» **Your goal**
In the forum thread about the topology generated by a subbasis, which page and theorem of Munkres are cited?

--- Text block Enclosed Below ---

Confusion regarding the proof steps of the topology generated by a subbasis
Munkres, page 88, Theorem 15.2
The author outlines the proof (given above) that the subbasis $S$ generates the topology $\tau'$ which is same as the product topology $\tau$. The proof can be broken down into two steps. First: every element of $S$ belongs to $\tau$. So $\tau' \subset \tau$. Second step: every elements of the basis (let's call it $B$) of $\tau$ is a finite intersection of the elements of $S$. So, $\tau \subset \tau'$.
My question is why do we need two steps? Isn't it sufficient to prove that the basis $B'$ corresponding to the subbasis $S$ is the same as the basis $B$ that generates $\tau$? In that case, the two basis sets ($B$ and $B'$) are equal and hence the topology generated by the two basis sets should also be the same. Is it a good line of proof?
$\mathcal{S}$ is indeed a subbase for some topology $\mathcal{T}'$ on $X \times Y$. In general we can write the members of this $\mathcal{T}'$ as "arbitrary unions of (finite intersections from $\mathcal{S}$)", so as the result of a two step process:
- Take all finite intersections from $\mathcal{S}$, so form $$\mathcal{B}(\mathcal{S}) = \{\bigcap_{i=1}^n S_i\mid n=1,2,3,4,\ldots, S_1, \ldots S_n \in \mathcal{S}\}$$
note that in particular $\mathcal{S}\subseteq \mathcal{B}$.
- $\mathcal{T'}$ is the unique topology that has $\mathcal{B}(\mathcal{S})$ as a basis, so
$$\mathcal{T'}= \{\bigcup \mathcal{B}'\mid \mathcal{B}' \subseteq \mathcal{B}(\mathcal{S})\}$$ and this is well-defined because $\mathcal{B}(\mathcal{S})$ is a basis for some topology (it obeys the two conditions given by Munkres when he first discusses a basis for a topology).
In this case, $\mathcal{B}(\mathcal{S})$ is just the set $\{U \times V\mid U\subseteq X \text{ open }, V \subseteq Y \text{ open }\}$, i.e. the standard basis for the product topology that Munkres gives as a definition.
So by unicity of the generated topology from a basis, $\mathcal{T}'$, generated from $\mathcal{S}$ in these steps is exactly the product topology.
So what you propose is enough, don't worry. What Munkres does is to avoid the proof that "$\mathcal{B}(\mathcal{S})$ is just the set $\{U \times V\mid U\subseteq X \text{ open }, V \subseteq Y \text{ open }\}$", which is true but a bit tedious notationwise, and replace it by a slightly more abstract argument involving both $\mathcal{T}'$ and the product topology $\mathcal{T}$.
I hope this helps.

--- End of Enclosed Text block ---
--- Data provided Enclosed Below ---

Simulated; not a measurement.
{"material": "PtTeS on MoSeS", "family": "stacked monolayers of transition-metal dichalcogenides", "design": {"first": "MoSeS", "second": "PtTeS"}, "what": "The band offsets of one monolayer on another. The barrier for an electron is the second sheet's conduction edge less the first's, and for a hole the first's valence edge less the second's. Where a sheet's two faces are of different elements, the one named last faces the other sheet. A polar sheet's free structure may be given either way up. No sheet's stability was tested. Structures are Cartesian, in Å.", "method": "Each free sheet is relaxed in r²SCAN+rVV10 within its structure type, after a rough relaxation in PBEsol. Its band edges against the vacuum are HSE06's, with r²SCAN's shift by spin–orbit coupling. A slightly strained common cell, relaxed in r²SCAN+rVV10, adds the dipole that joining makes. It stands for a twisted or incommensurate stack, on which the spacing and binding depend. The sheets' mixing of states and screening of each other are left out, as are excitons, and an alloy is one ordered cell. All is in VASP, without spin polarisation.", "check_against_measurements": {"summary": "Five measured barriers for electrons, all between dichalcogenides of Mo, W or Pt, were missed by 0.07 eV on average, and the difference between two that share a sheet by 0.13 eV, against 0.29 for predicting no change. Three are differences of excitons' energies that neglect their binding, so are probably too small (Baranowski 2017, Catanzaro 2023, Zhao 2024), one is converted from a valence offset (Li 2021, with Goryca 2019's gaps), and the only one from tunnelling spectra was missed by 0.26 eV (Zhang 2025). No polar sheet, no sheet of Zr, Hf or Pd, and no gap or binding energy was checked.", "properties": {"barrier for electrons": {"bar": "missed, with only five measured junctions and four independent changes, where it asks for six of each (their error in a change was 0.13 eV, against 0.29 for predicting none)", "least_change_taken_as_resolved": "0.3 eV"}}, "failed": {"barrier for holes": "an error in a change of 1.12 eV, against a bar of 0.35 and 1.07 for predicting no change, mostly through three doubtful measurements among nine"}}, "caution": "Some of these results are doubtful; see the notes after them.", "first": {"name": "MoSeS", "formula": "MoSeS", "structure_type": "trigonal prisms, like MoS₂", "edges_against_the_facing_vacuum_eV": {"r2SCAN": {"valence": -6.197, "conduction": -4.538}, "HSE06": {"valence": -6.444, "conduction": -4.41}, "HSE06_with_spin_orbit_shift": {"valence": -6.354, "conduction": -4.416}}, "edges_in_this_cell's_zone": ["K", "K"], "gap_eV": 1.938, "least_direct_gap_eV": 1.938, "vacuum_rise_from_far_to_facing_side_eV": 0.748, "before_relaxing": {"symbols": ["S", "Mo", "Se"], "cell": [[3.1571, 0.0, 0.0], [-1.57855, 2.734129, 0.0], [0.0, 0.0, 17.374148]], "positions": [[-0.0, 1.822753, 7.0], [0.0, 0.0, 8.576602], [-0.0, 1.822753, 10.374148]]}, "relaxed": {"symbols": ["S", "Mo", "Se"], "cell": [[3.239897, 0.0, 0.0], [-1.619949, 2.805833, 0.0], [0.0, 0.0, 17.215508]], "positions": [[-0.0, 1.870555, 7.0], [-0.0, 0.0, 8.522285], [-0.0, 1.870555, 10.215508]]}}, "second": {"name": "PtTeS", "formula": "PtTeS", "structure_type": "octahedra, like CdI₂", "edges_against_the_facing_vacuum_eV": {"r2SCAN": {"valence": -6.576, "conduction": -5.498}, "HSE06": {"valence": -6.78, "conduction": -5.339}, "HSE06_with_spin_orbit_shift": {"valence": -6.597, "conduction": -5.367}}, "edges_in_this_cell's_zone": ["Γ", "K"], "gap_eV": 1.23, "least_direct_gap_eV": 1.786, "vacuum_rise_from_far_to_facing_side_eV": 1.621, "before_relaxing": {"symbols": ["S", "Pt", "Te"], "cell": [[3.4463, 0.0, 0.0], [-1.72315, 2.984583, 0.0], [0.0, 0.0, 17.243592]], "positions": [[-0.0, 1.989722, 7.0], [0.0, 0.0, 8.359818], [1.72315, 0.994861, 10.243592]]}, "relaxed": {"symbols": ["S", "Pt", "Te"], "cell": [[3.755893, 0.0, 0.0], [-1.877947, 3.252699, 0.0], [0.0, 0.0, 16.6527]], "positions": [[-0.0, 2.168466, 7.0], [-0.0, 0.0, 8.208981], [1.877947, 1.084233, 9.6527]]}}, "alignment": "type II, with electrons in PtTeS and holes in MoSeS, 1.10 eV apart", "barriers_from_first_into_second_eV": {"electron": -0.838, "hole": 0.129}, "stack": {"principal_strains": [[0.002, 0.002], [-0.002, -0.002]], "spacing_A": 3.245, "rigid_binding_meV_per_A2": 16.5, "rise_of_second_sheet_by_the_dipole_eV": 0.114, "before_relaxing": {"symbols": ["S", "Mo", "Se", "S", "Mo", "Se", "S", "Mo", "Se", "S", "Mo", "Se", "S", "Pt", "Te", "S", "Pt", "Te", "S", "Pt", "Te"], "cell": [[6.492608, 0.0, 0.0], [-3.246305, 5.622764, 0.0], [0.0, 0.0, 23.270208]], "positions": [[0.0, 1.874254, 10.215508], [0.0, 0.0, 8.693223], [0.0, 1.874254, 7.0], [-1.623152, 4.685636, 10.215508], [-1.623152, 2.811382, 8.693223], [-1.623152, 4.685636, 7.0], [3.246304, 1.874254, 10.215508], [3.246304, 0.0, 8.693223], [3.246304, 1.874254, 7.0], [1.623152, 4.685636, 10.215508], [1.623152, 2.811382, 8.693223], [1.623152, 4.685636, 7.0], [2.474202, 0.17, 13.617508], [3.556304, 2.044255, 14.826489], [1.392101, 2.044255, 16.270208], [-0.772102, 2.044255, 13.617508], [0.31, 3.918509, 14.826489], [-1.854204, 3.91851, 16.270208], [2.474202, 3.91851, 13.617508], [0.31, 0.17, 14.826489], [4.638405, 0.17, 16.270208]]}, "relaxed": {"symbols": ["S", "Mo", "Se", "S", "Mo", "Se", "S", "Mo", "Se", "S", "Mo", "Se", "S", "Pt", "Te", "S", "Pt", "Te", "S", "Pt", "Te"], "cell": [[6.492608, 0.0, 0.0], [-3.246305, 5.622764, 0.0], [0.0, 0.0, 23.11729]], "positions": [[0.006464, 1.873385, 10.204737], [-0.000116, -0.000935, 8.691477], [0.000553, 1.874128, 7.0], [-1.62488, 4.68194, 10.213726], [-1.622342, 2.810398, 8.692115], [-1.623417, 4.685194, 7.001009], [3.247637, 1.874893, 10.217011], [3.244254, 0.000788, 8.692094], [3.246583, 1.874438, 7.001285], [1.617733, 4.689906, 10.210329], [1.624912, 2.812615, 8.691291], [1.622783, 4.6861, 7.000574], [2.478121, 0.174877, 13.453443], [3.556, 2.044045, 14.67146], [1.389059, 2.044181, 16.11729], [-0.783092, 2.046518, 13.461567], [0.309439, 3.918793, 14.664157], [-1.852715, 3.920779, 16.115734], [2.480054, 3.91149, 13.455694], [0.31028, 0.169306, 14.662642], [4.640509, 0.167778, 16.116706]]}}, "notes_on_the_results": {"warnings": ["One barrier is too near zero for this method to settle the type of alignment."]}, "run_times": ["r²SCAN+rVV10 relaxation of a free sheet in VASP, on 10×10 k-points (3 atoms): 259 s on 16 vCPUs (AMD EPYC).", "r²SCAN and HSE06 bands of a free sheet in VASP, on 18×18 k-points (3 atoms): 279 s on 16 vCPUs (Intel Xeon).", "r²SCAN bands of a free sheet with spin–orbit coupling in VASP, on 36×36 k-points (3 atoms): 435 s on 16 vCPUs (Intel Xeon).", "r²SCAN+rVV10 relaxation of a free sheet in VASP, on 8×8 k-points (3 atoms): 341 s on 16 vCPUs (Intel Xeon).", "r²SCAN and HSE06 bands of a free sheet in VASP, on 12×12 k-points (3 atoms): 122 s on 16 vCPUs (AMD EPYC).", "r²SCAN bands of a free sheet with spin–orbit coupling in VASP, on 24×24 k-points (3 atoms): 206 s on 16 vCPUs (Intel Xeon).", "r²SCAN+rVV10 search for the stack's spacing in VASP, on 4×4 k-points (21 atoms): 1,387 s on 16 vCPUs (AMD EPYC).", "r²SCAN+rVV10 relaxation of the stack in VASP, on 4×4 k-points (21 atoms): 660 s on 16 vCPUs (AMD EPYC).", "r²SCAN+rVV10 energy and dipole of the stack in VASP, on 4×4 k-points (21 atoms): 288 s on 16 vCPUs (Intel Xeon).", "r²SCAN+rVV10 energy and dipole of the stack's lower sheet in VASP, on 4×4 k-points (12 atoms): 215 s on 16 vCPUs (AMD EPYC).", "r²SCAN+rVV10 energy and dipole of the stack's upper sheet in VASP, on 4×4 k-points (9 atoms): 85 s on 16 vCPUs (AMD EPYC)."]}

--- End of Enclosed Data provided ---

» **Your solution**
Page 88, Theorem 15.2